|Publication number||US5895304 A|
|Application number||US 08/728,193|
|Publication date||Apr 20, 1999|
|Filing date||Oct 10, 1996|
|Priority date||Oct 10, 1996|
|Publication number||08728193, 728193, US 5895304 A, US 5895304A, US-A-5895304, US5895304 A, US5895304A|
|Original Assignee||Dixon; Marc|
|Export Citation||BiBTeX, EndNote, RefMan|
|Patent Citations (9), Non-Patent Citations (2), Referenced by (24), Classifications (7), Legal Events (12)|
|External Links: USPTO, USPTO Assignment, Espacenet|
This invention relates to a toy construction kit for building wet sand structures. The toy construction kit includes sets of building modules for casting supportable sand components in making large and elaborate sand structures.

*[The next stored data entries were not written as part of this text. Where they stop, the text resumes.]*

Computed values

When calcium- and silicon-codoped wurtzite GaN, with 8.33% and 8.33% of cation sites occupied, respectively ((0001) film, +2% biaxial strain, one Ga40Ca4Si4N48 SQS) is calculated with r2SCAN+rVV10, the effective coordination number around Ga is 3.9, the mean Ga bond length is 1.961 angstrom, the effective coordination number around Ca is 4.0, the mean Ca bond length is 2.254 angstrom, the effective coordination number around Si is 3.9 and the mean Si bond length is 1.802 angstrom. When the Ga-P bond-breaking step in wet etching of GaP (modeled by the Ga(OH)2(H2O)-PH2 cluster) by liquid water (hydrolysis pathway, in pure water, 6 extra water molecules treated explicitly) is calculated with r2SCAN-D4/SMD//B3LYP-D4 (remark: this method missed its lab check; the metal has fewer neighbors than in many solids, so may react far more easily than its film; the metal may hold too few waters; ωB97M-V's barriers on metals are below measured ones), the largest free energy barrier at 25 °C measured from the reactants or any preceding minimum is 51.4 kJ mol⁻¹ and the per-bond log10 TST rate (rate in s⁻¹) in water alone at T = 25 °C is 3.8. When a pair made of an interstitial hydrogen atom and a nitrogen-site vacancy (H_i–V_N) in Si2N2O (Cmc2_1, no. 36) (charge +1, spin 1/2, about C1 symmetry, nucleus: N with 3 Si at 1.69 to 1.74 Å, 1.69 Å from the atom with the most spin) is calculated with PBEsol on HSE06 geometries (remark: this charge is never the stable one), the isotropic part of the nitrogen-14 hyperfine tensor is 12.8 MHz, the nitrogen-14 anisotropic hyperfine parameter (A∥ − a)/2 is 4.50 MHz, the ¹⁴N nuclear quadrupole coupling constant is -1.62 MHz and the local spin population from Voronoi analysis is 0.086 electrons. When a Ga atom (with a share of the trapped electrons; neighbours O at 1.94, 1.95, 1.97 and 2.19 Å; nearest metal In at 2.81 Å; 1.69 Å from the defect) at an O vacancy holding one H (charge -1; as H on metal; the missing O was bonded to 3 In and 1 Zn; nearest metals Ga at 1.7 Å, In at 1.7 Å, In at 2.5 Å, In at 2.9 Å and Zn at 3.2 Å) in amorphous mixed oxide of indium, gallium and zinc in the atomic proportions 4:1:1 is calculated with LAK ΔSCF on r2SCAN geometries (remark: not checked against measurements; a learned potential made the glass; metals trap two of the electrons, and in HSE06 such forms are almost never as stable as charge +1; without the cell's charged background, about 0.2 eV higher per unit of positive charge), the ΔBE(Ga 2p) relative to the Ga mean in the defect-free film is -0.45 eV.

{"formula": "N-for-O substitution in amorphous In-Ga oxide with 1 In to every 2 Ga", "case": "O site whose first shell was Ga (1.93, 1.95, 1.97 Å) and In (2.15 Å), electron chemical potential at the CBM, atomic chemical potentials set by ½N2 and ½O2", "xc": "HSE06", "remark": "a learned potential made the glass; not checked against measurements, and a related check on crystals missed; one site in one model; may include the glass's own relaxation; includes a lasting rearrangement of the glass", "formation energy (charge +1) [eV]": 5.47}
{"formula": "the reaction NbBr5(g) + 2 SiCl4(g) + 13/2 H2(g) → NbSi2(s) + 5 HBr(g) + 8 HCl(g)", "xc": "rev-vdW-DF2", "remark": "this method missed its lab check, putting depositions too far uphill", "electronic reaction energy [eV]": 7.93, "reaction free energy with each gas at 1 bar (200 °C) [eV]": 5.21, "reaction free energy with each gas at 1 bar (300 °C) [eV]": 4.65, "reaction free energy with each gas at 1 bar (400 °C) [eV]": 4.10}
{"formula": "hydroxylated m-ZrO2(-111), OH_br density = 4.5 nm⁻² (br = bridging)", "case": "reaction O-Zr(NMe2)3* → O-Zr(NMe2)(NMeCH2)* + HNMe2 (hydrogen transfer between ligands; following O-H* + Zr(NMe2)4 → O-Zr(NMe2)3* + HNMe2; the grafted Zr is bonded to two O of the surface), 1.33 nm² surface cell", "xc": "transition-state theory on RPBE//r2SCAN+rVV10", "remark": "not checked against measurements; the products lie above the transition state", "log10 of the rate constant of crossing the barrier in s⁻¹ (100 °C)": -6.5, "log10 of the rate constant of crossing the barrier in s⁻¹ (200 °C)": -2.5, "log10 of the rate constant of crossing the barrier in s⁻¹ (300 °C)": 0.2, "log10 of the rate constant of crossing the barrier in s⁻¹ (400 °C)": 2.0}
{"formula": "gaseous BFI2⁻", "case": "doublet, anion of: fluorodiiodoborane", "xc": "ωB97X-D3(BJ)", "B-F distance [Å]": 1.359, "B-I distance (center to ligand) [Å]": 2.286, "F-B-I angle [degrees]": 111, "I-B-I angle [degrees]": 111}
{"formula": "amorphous In-Ga-Zn-O (In:Ga:Zn = 4:1:1)", "case": "In atom (neighbours O at 2.05, 2.14, 2.15, 2.17 and 2.19 Å; nearest metal In at 3.25 Å; 5.21 Å from the defect) at an O vacancy holding one H (charge 0; as H on metal; the missing O was bonded to 3 In and 1 Ga; nearest metals In at 2.1 Å, In at 2.4 Å, Ga at 2.6 Å, In at 3.0 Å and In at 3.0 Å)", "xc": "r2SCAN", "remark": "a learned potential made the glass; this form is never the stable one in HSE06", "net s spin on the atom (in its PAW sphere) [electrons]": 0.002, "net p spin on the atom (in its PAW sphere) [electrons]": 0.002, "net d spin on the atom (in its PAW sphere) [electrons]": 0.001}
{"formula": "few-layer WS2 (5 layers, AbA CaC AcA CbC BcB stacking order)", "case": "stacking sequence read from the bottom up, capital letters denote anions", "xc": "optB86b-vdW", "remark": "not checked against measurements", "computed band gap [eV]": 1.10}
{"formula": "H:Si0.5Ge0.5(100)-(2×1) with both atoms of every dimer singly H-terminated", "case": "surface Si atom (bonded to H, Si and Ge, and to Cl of the adsorbate; level with the adsorbate-free surface's top heavy atom) beside reacted Cl2 (split into Cl (on Ge) and Cl (on Si)), surface concentration Γ = 0.82 nm⁻²", "xc": "r2SCAN ΔSCF on r2SCAN+rVV10 geometries", "remark": "one random arrangement of the alloy; other products may be lower", "core-level Si 2p3/2 binding energy (from the vacuum level of the adsorbate-free surface, calibrated to one measured line) [eV]": 104.91, "core-level Si 2p3/2 binding-energy shift (relative to the substrate's own line) [eV]": 0.95, "initial-state part of the Si 2p3/2 shift (relative to the substrate's own line) [eV]": 0.44, "final-state (screening) part of the Si 2p3/2 shift (relative to the substrate's own line) [eV]": 0.51}
{"formula": "substitutional P on Ru sites at the RuAl(110)/TiN(111) interface (Ti-terminated TiN)", "case": "solute on the most open Ru site, one per 1.64 nm², 13:21 cell match, 11.3° rotation, TiN strain 1.7% and -1.2%", "xc": "r2SCAN", "remark": "not checked against measurements; an idealized interface, with no sites tried inside the TiN; a lower, rearranged form isn't counted", "segregation energy from a substitutional site in bulk RuAl (negative if bound) [eV]": -0.65}
{"formula": "reaction C6H6* → cyclo[CCHCHCHCHCH]* + H* on Si-terminated Mo3Si(110)", "xc": "harmonic transition-state theory on optB88-vdW//rev-vdW-DF2", "remark": "the same calculation in rev-vdW-DF2 missed its lab check on barriers", "log10 of the forward rate constant in s⁻¹ (200 °C)": 2.1, "log10 of the forward rate constant in s⁻¹ (300 °C)": 3.8, "log10 of the forward rate constant in s⁻¹ (400 °C)": 5.1, "log10 of the backward rate constant in s⁻¹ (300 °C, per site at unit coverages)": 7.6, "log10 of the reaction probability per collision from the gas (300 °C)": -6.3}
{"formula": "single Ti atom on freestanding monolayer 1H-TaS2 with an O_S substitutional defect in the upper face", "xc": "r2SCAN+rVV10 on rev-vdW-DF2 geometries", "remark": "not checked against measurements; noisy, as this method makes the sheet falsely magnetic", "barrier to pass through the sheet from where it lands (from above) [eV]": 3.58, "barrier to pass through the sheet from where it lands (from below) [eV]": 3.21}
{"formula": "gaseous CoCl2(PH3)", "case": "name: dichloro(phosphine)cobalt", "xc": "ωB97M-V//ωB97X-D3(BJ)", "remark": "the doublet is spin-contaminated, so the true gap may differ much", "electronic energy of the doublet relative to the quartet [eV]": 0.61}
{"formula": "amorphous InGaZnO4 quenched at 270 K/ps", "case": "O atom (bonded to 2 Ga and 1 Zn; 2.63 Å from the defect) at an O vacancy holding one H (charge +1; as H on metal; the missing O was bonded to 1 In and 3 Zn; nearest metals Zn at 1.9 Å, Zn at 2.3 Å, In at 2.6 Å, Zn at 2.9 Å and Ga at 3.2 Å)", "xc": "r2SCAN", "remark": "not checked against measurements; a learned potential made the glass; includes a lasting rearrangement of the glass; without the cell's charged background, about 0.2 eV higher per unit of positive charge; with the core hole its sign may differ", "initial-state O 1s binding-energy shift (relative to its element's mean in the defect-free film) [eV]": -0.13, "initial-state O 1s binding-energy shift (relative to the same atom without the defect) [eV]": -0.16}
{"formula": "Si22C22O33H66 supercell representing low-k OSG (SiCOH) with one terminal methyl per Si", "case": "reaction Si-CH3 + H2 → Si-H + CH4 of one molecule with one Si-CH3 bond, for one 1.85 Å Si–C bond selected for low product energy, attacked Si coordinated by 3 O and 1 C, leaving C by 3 H and 1 Si, at 110°, 110° and 113° to the breaking bond", "xc": "r2SCAN on r2SCAN+rVV10 geometries", "remark": "the same calculation in r2SCAN+rVV10 missed its lab check on reaction energies; the glass is a bond-switching model", "reaction energy (from the free gas and the empty glass, with the by-product removed to the gas, negative if favourable) [eV]": -0.30}
{"formula": "CCHCHCHC on the (0001) surface of cobalt", "xc": "optB88-vdW//rev-vdW-DF2", "remark": "the same calculation in rev-vdW-DF2 missed its lab check", "formation energy (against CH4(g) and H2(g)) [eV]": 5.11}
{"formula": "hydroxylated m-HfO2(-111), OH_t = 2.3 nm⁻² and OH_br = 2.3 nm⁻² (t = terminal, br = bridging)", "case": "reaction O-H* + HfI4 → O-HfI3* + HI (first ligand exchange), 1.31 nm² surface cell", "xc": "RPBE//r2SCAN+rVV10", "remark": "not checked against measurements; other bonds change too", "adsorption energy before reaction (negative if bound) [eV]": -0.14}
{"formula": "gaseous tris(N,N'-diisopropylformamidinato)yttrium (Y(iPr-fmd)3)", "case": "C atom (bonded to 3 H and C; one of 12 alike), one molecule in free space", "xc": "r2SCAN on r2SCAN+rVV10 geometries", "Bader charge of C (ground state) [e]": 0.00, "Bader charge of C (with the core hole, counting its charge) [e]": -1.07}
{"formula": "Zr in the symmetric tilt Σ3(112)/[1-10] GB of fcc Cu", "case": "Γ = 1/0.63 atoms/nm²", "xc": "PBEsol", "remark": "the same calculation in r2SCAN missed its lab check", "segregation energy from a substitutional site in bulk Cu (negative if bound) (most stable site) [eV]": -0.65}
{"formula": "clean Si(001)-(2×1) with rebonded SB steps", "case": "reaction Si3H8(g) → SiH(SiH3)2* + H* (dissociative adsorption) at two neighbouring rebonded atoms at a step's foot (bare Si and bare Si), 4.73 nm² surface cell", "xc": "transition-state theory on RPBE//r2SCAN+rVV10", "remark": "r2SCAN+rVV10 missed its lab check on barriers; other bonds change too; the steps were kept buckled, though a level form with spins is lower in some methods", "log10 of the rate of crossing the barrier in s⁻¹ (from the gas at 1 Torr, per free site, 600 °C)": -0.2, "log10 of the rate of crossing the barrier in s⁻¹ (from the gas at 1 Torr, per free site, 800 °C)": 0.0, "log10 of the rate of crossing the barrier in s⁻¹ (from the gas at 1 Torr, per free site, 1000 °C)": 0.2}
{"formula": "amorphous In-Ga-Zn-O (In:Ga:Zn = 4:2:3)", "case": "O atom (bonded to 3 In and 1 Zn at 2.01 to 2.33 Å), defect-free, melt-quenched sample 1", "xc": "HSE06 on r2SCAN geometries", "remark": "such values missed their lab check; a learned potential made the glass", "quadrupole coupling C_Q of ¹⁷O [MHz]": 2.63}
{"formula": "amorphous Al2O3 with 7.2 OH per nm²", "case": "Si2H6 adsorbed, 1.11 nm² cell", "xc": "rev-vdW-DF2//r2SCAN+rVV10", "remark": "not checked against measurements; includes a surface proton's move; one patch of a glass that a learned potential made; the slab has a lower form", "molecular adsorption energy (negative if bound) [eV]": -0.57}
{"formula": "gas-phase reaction Ni(EtCp)2 → NiH(EtCp) + cyclo[C(CHCH3)CHCHCHCH]", "xc": "RPBE//ωB97M-V", "remark": "the same calculation in ωB97M-V missed its lab check on main-group barriers; the saddle lies below the separated products; a bond opens before this saddle, over an unknown barrier", "activation enthalpy at 298 K (one step) [kJ/mol]": 181.1}
{"formula": "O(ads) on TiN(100), N/Ti-terminated", "xc": "r2SCAN+rVV10//rev-vdW-DF2", "remark": "the same calculation in rev-vdW-DF2 missed its lab check", "formation energy (against H2O(g) and H2(g)) [eV]": -0.81}
{"formula": "the gas-phase reaction Hf(CH3O)(MeCp)2(CH3) + Si(NH2)4 → Hf(NHSi(NH2)3)(CH3O)(MeCp)2 + CH4", "case": "second reactant: a molecular model of an amino group; surface modeled: silicon nitride", "xc": "transition-state theory with Eckart tunneling on r2SCAN-D4//ωB97X-D3(BJ)", "remark": "not checked against measurements", "log10 of the rate constant in cm³ molecule⁻¹ s⁻¹ (100 °C, high-pressure limit)": -25.7, "log10 of the rate constant in cm³ molecule⁻¹ s⁻¹ (200 °C, high-pressure limit)": -23.9, "log10 of the rate constant in cm³ molecule⁻¹ s⁻¹ (300 °C, high-pressure limit)": -22.6, "log10 of the rate constant in cm³ molecule⁻¹ s⁻¹ (400 °C, high-pressure limit)": -21.6}
{"formula": "a-InGaO (In:Ga = 1:1)", "case": "O atom (bonded to 3 In and 1 Ga; 3.68 Å from the defect) at an O vacancy (charge 0; the missing O was bonded to 3 Ga; nearest metals Ga at 1.5 Å, Ga at 1.7 Å, Ga at 2.5 Å, In at 3.0 Å and Ga at 3.3 Å)", "xc": "LAK on r2SCAN geometries", "remark": "such values missed their lab check; a learned potential made the glass", "quadrupole coupling C_Q of ¹⁷O [MHz]": -1.82}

DFT results

When Sb4Te3 (R-3m) is calculated with r2SCAN+rVV10, the vibrational Helmholtz energy A_vib at 50 K is 16 meV per atom, the vibrational Helmholtz energy A_vib at 100 K is 7 meV per atom, the vibrational Helmholtz energy A_vib at 200 K is -25 meV per atom, the vibrational Helmholtz energy A_vib at 298 K is -68 meV per atom, the vibrational Helmholtz energy A_vib at 600 K is -247 meV per atom and the vibrational Helmholtz energy A_vib at 1000 K is -544 meV per atom.
When tetragonal TlSe (I4/mcm) is calculated with r2SCAN + SOC (remark: The undoped crystal's own electrons and holes change the coefficient by 10 μV/K or more up to 10¹⁸ per cm³ at 300 K, up to 10¹⁹ at 600 K and up to 10²⁰ at 900 K, and the second set's often at heavier doping and lower temperature too. Those values, of which some even have their sign reversed, hang on the gap, and on giving electrons and holes the same relaxation time. r2SCAN usually makes a gap too narrow. HSE06 gives these bands a gap of 0.44 eV), the intrinsic σ/τ along the a axis at 300 K is 0.14 ×10¹⁸ per Ω m s, the intrinsic σ/τ along the a axis at 600 K is 1.3 ×10¹⁸ per Ω m s, the intrinsic σ/τ along the a axis at 900 K is 3.3 ×10¹⁸ per Ω m s, the σ_c/τ (undoped, 300 K) is 0.14 ×10¹⁸ per Ω m s, the σ_c/τ (undoped, 600 K) is 1.3 ×10¹⁸ per Ω m s and the σ_c/τ (undoped, 900 K) is 3.5 ×10¹⁸ per Ω m s.
When TiGeO3 (I4/m) is calculated with r2SCAN+U+rVV10 (remark: has imaginary modes), the min. phonon freq. (imag. as negative) is -177 cm^-1, the upper limit of the phonon spectrum is 859 cm^-1 and the zone-center wavenumber ν_LO of the highest longitudinal mode is 841 cm^-1.
When p-type conduction in HgO (P3221) is calculated with HSE06 + SOC, the Seebeck coefficient S at T = 300 K and doping concentration 1e+18 cm⁻³ is 676 μV/K, the Seebeck coefficient S at T = 300 K and doping concentration 1e+19 cm⁻³ is 479 μV/K, the Seebeck coefficient S at T = 300 K and doping concentration 1e+20 cm⁻³ is 287 μV/K and the Seebeck coefficient S at T = 300 K and doping concentration 1e+21 cm⁻³ is 130 μV/K.
We ran HSE06 + SOC on electrons in TiGeO4 (Cmmm) and found that its Seebeck coefficient S at T = 600 K and doping concentration 1e+18 cm⁻³ is -535 μV/K, its Seebeck coefficient S at T = 600 K and doping concentration 1e+19 cm⁻³ is -339 μV/K, its Seebeck coefficient S at T = 600 K and doping concentration 1e+20 cm⁻³ is -160 μV/K and its Seebeck coefficient S at T = 600 K and doping concentration 1e+21 cm⁻³ is -63 μV/K.
We ran r2SCAN on hydroxylborite (Mg3BO6H3) and found that its upper limit of the phonon spectrum is 3806 cm^-1, its zone-center wavenumber ν_LO of the highest longitudinal mode is 3806 cm^-1, its average phonon frequency ⟨ω⟩ is 739 cm^-1, its Debye temperature from the mean phonon frequency is 1417 K, its widest phononic band gap is 2455 cm^-1 and its ZPVE is 137.4 meV per atom.
We ran r2SCAN on NbO5P (Pna21) and found that its C11 is 202 GPa, its C12 is 43.7 GPa, its C13 is 14.8 GPa, its C22 is 113 GPa, its C23 is 3.7 GPa and its C33 is 105 GPa.
When MoWTeSe3 (P-6m2) is calculated with r2SCAN and r2SCAN+rVV10, the ε(0) is 13.8.
When alpha-MoNiO4 is calculated with r2SCAN+U, the Ni root mean square displacement (1D RMSD) at 298 K is 0.069 angstrom, the Mo root mean square displacement (1D RMSD) at 298 K is 0.063 angstrom and the O root mean square displacement (1D RMSD) at 298 K is 0.089 angstrom.
When p-type conduction in Y2BaSi2O7F2 (P-1) is calculated with HSE06 + SOC (remark: The holes are so heavy that they may hop rather than move in bands, which the calculation assumes), the Seebeck coefficient S at T = 600 K and doping concentration 1e+18 cm⁻³ is 735 μV/K, the Seebeck coefficient S at T = 600 K and doping concentration 1e+19 cm⁻³ is 536 μV/K, the Seebeck coefficient S at T = 600 K and doping concentration 1e+20 cm⁻³ is 337 μV/K and the Seebeck coefficient S at T = 600 K and doping concentration 1e+21 cm⁻³ is 131 μV/K.
When BaPTe3 (P21/c) is calculated with r2SCAN and r2SCAN+rVV10, the ε_inf is 8.36, the ionic dielectric constant ε_ion is 3.30, the refractive index n is 2.89, the optical anisotropy Δn is 0.123, the R (below E_g) is 0.236 and the electronic part of the polarisability (α_el) is 29.7 Å³ per formula unit.
When p-type conduction in α-Zr2N2S is calculated with HSE06 + SOC, the maximum power factor divided by relaxation time at 300 K is 2.8 ×10¹⁰ W/(m K² s), the maximum power factor divided by relaxation time at 600 K is 8.8 ×10¹⁰ W/(m K² s) and the maximum power factor divided by relaxation time at 900 K is 19 ×10¹⁰ W/(m K² s).
When electron transport in AlGaBaO4 (C2) is calculated with HSE06 + SOC, the Seebeck coefficient S at T = 600 K and doping concentration 1e+18 cm⁻³ is -472 μV/K, the Seebeck coefficient S at T = 600 K and doping concentration 1e+19 cm⁻³ is -277 μV/K and the Seebeck coefficient S at T = 600 K and doping concentration 1e+20 cm⁻³ is -109 μV/K.
When holes in KZn4P3 (R-3m) is calculated with HSE06 + SOC, the Seebeck coefficient S at T = 300 K and doping concentration 1e+18 cm⁻³ is 497 μV/K, the Seebeck coefficient S at T = 300 K and doping concentration 1e+19 cm⁻³ is 305 μV/K, the Seebeck coefficient S at T = 300 K and doping concentration 1e+20 cm⁻³ is 136 μV/K and the Seebeck coefficient S at T = 300 K and doping concentration 1e+21 cm⁻³ is 19 μV/K.
When AlGa2Te3 (C2/m) is calculated with HSE06, the ε_inf is 7.84, the refractive index n is 2.80, the optical anisotropy Δn is 0.336, the R (below E_g) is 0.224 and the electronic part of the polarisability (α_el) is 30.7 Å³ per formula unit.
We ran HSE06 on PdPtS2 (Pmmm) and found that its ε_inf is 11.0, its refractive index n is 3.32, its optical anisotropy Δn is 0.779, its R (below E_g) is 0.288 and its electronic part of the polarisability (α_el) is 13.8 Å³ per formula unit.
We ran r2SCAN + SOC on electron transport in Mg4TeSe2S (P-4m2) and found that its Seebeck coefficient S at T = 600 K and doping concentration 1e+18 cm⁻³ is -402 μV/K, its Seebeck coefficient S at T = 600 K and doping concentration 1e+19 cm⁻³ is -213 μV/K and its Seebeck coefficient S at T = 600 K and doping concentration 1e+20 cm⁻³ is -79 μV/K.
Experimentally, Cr2Ca3Si3O12 (Ia-3d) has a refractive index of 1.86 (garnet (uvarovite), at 589 nm, pure synthetic). We ran r2SCAN+U and HSE06 on Cr2Ca3Si3O12 (Ia-3d) and found that its ε_inf is 3.38, its ionic dielectric constant ε_ion is 5.40, its refractive index n is 1.84, its optical anisotropy Δn is 0.000, its R (below E_g) is 0.087 and its electronic part of the polarisability (α_el) is 22.9 Å³ per formula unit.
When Lu2SiO5 (P21/c) (at 300 K) is calculated with r2SCAN, the frequency below which phonons contribute 50% of κ_L in 100 nm grains is 59 cm^-1 and the frequency below which phonons contribute 90% of κ_L in 100 nm grains is 224 cm^-1.
We ran r2SCAN on SmRhSn (P-62m) and found that its average linear thermal expansion coefficient at 100 K is 9.1 ×10⁻⁶ K⁻¹, its average linear thermal expansion coefficient at 200 K is 10.9 ×10⁻⁶ K⁻¹, its average linear thermal expansion coefficient at 300 K is 11.3 ×10⁻⁶ K⁻¹, its average linear thermal expansion coefficient at 400 K is 11.5 ×10⁻⁶ K⁻¹, its average linear thermal expansion coefficient at 500 K is 11.6 ×10⁻⁶ K⁻¹ and its average linear thermal expansion coefficient at 700 K is 11.7 ×10⁻⁶ K⁻¹.
We ran HSE06 + SOC on p-type conduction in BaSrO4 (C2/m) and found that its Seebeck coefficient S at T = 900 K and doping concentration 1e+18 cm⁻³ is 871 μV/K, its Seebeck coefficient S at T = 900 K and doping concentration 1e+19 cm⁻³ is 673 μV/K, its Seebeck coefficient S at T = 900 K and doping concentration 1e+20 cm⁻³ is 475 μV/K and its Seebeck coefficient S at T = 900 K and doping concentration 1e+21 cm⁻³ is 284 μV/K.
We ran HSE06 + SOC on p-type conduction in Al4BaSb2O12 (I4/m) and found that its Seebeck coefficient S at T = 600 K and doping concentration 1e+18 cm⁻³ is 668 μV/K, its Seebeck coefficient S at T = 600 K and doping concentration 1e+19 cm⁻³ is 470 μV/K, its Seebeck coefficient S at T = 600 K and doping concentration 1e+20 cm⁻³ is 274 μV/K and its Seebeck coefficient S at T = 600 K and doping concentration 1e+21 cm⁻³ is 90 μV/K.
We ran HSE06 + SOC on p-type conduction in Bi2Se2S (Immm) and found that its maximum power factor divided by relaxation time at 300 K is 22 ×10¹⁰ W/(m K² s), its maximum power factor divided by relaxation time at 600 K is 54 ×10¹⁰ W/(m K² s) and its maximum power factor divided by relaxation time at 900 K is 77 ×10¹⁰ W/(m K² s).
We ran r2SCAN on AuAsOS (P21) and found that its C11 is 38.6 GPa, its C12 is 12.3 GPa, its C13 is 6.6 GPa, its C22 is 24.6 GPa, its C23 is 8.3 GPa and its C33 is 35.8 GPa.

Children enjoy playing in the sand at the beach, or in a playground or home "sandbox." Particular enjoyment is derived from building sand castles and other sand structures from wet or damp sand. Building large or complex sand structures often requires an artistic talent and dexterity not possessed by young children. In fact, such structures are frequently built by young adults, often in teams, during competitions. As the wet sand begins to dry, the sand structure crumbles under its own weight, often before the entire structure is completed.
To provide younger children with the means to produce large, imposing structures in a short period of time, casting pails are frequently used. By packing sand in a sand pail, and inverting the pail at the desired location, elements of a structure can be completed quickly before appreciable drying occurs. While this method is popular with young children, the inability to construct tall and complex structures leads to disinterest and boredom.
In order to provide young children and enthusiastic adults with a challenge in building cast sand structures, the toy construction kit of this invention was devised. The primary problem with the use of existing pail cast structures is the inability to stack castings or span between castings. The toy construction kit of this invention solves the problems of existing sand casting kits that merely provide a series of different molds, and provides structural elements to greatly expand the type and size of structures buildable using the toy construction kit.
The toy construction kit is designed as an educational tool to both develop motor skills and conceptualization. Building integrated structures from a set of modules requires a gradual increase in dexterity as the structures increase in complexity.
The toy construction kit was primarily designed for use with wet sand, but any compactible material, such as snow can be used with the construction kit. In summer or winter, hours of enjoyment can be provided with the toy construction kit of this invention.
The toy construction kit of this invention relates to a system for building wet sand structures. The system includes, not only a set of sand molds, but additional structural elements that enables the cast sand modules to be stacked and spanned in a variety of different composite structures.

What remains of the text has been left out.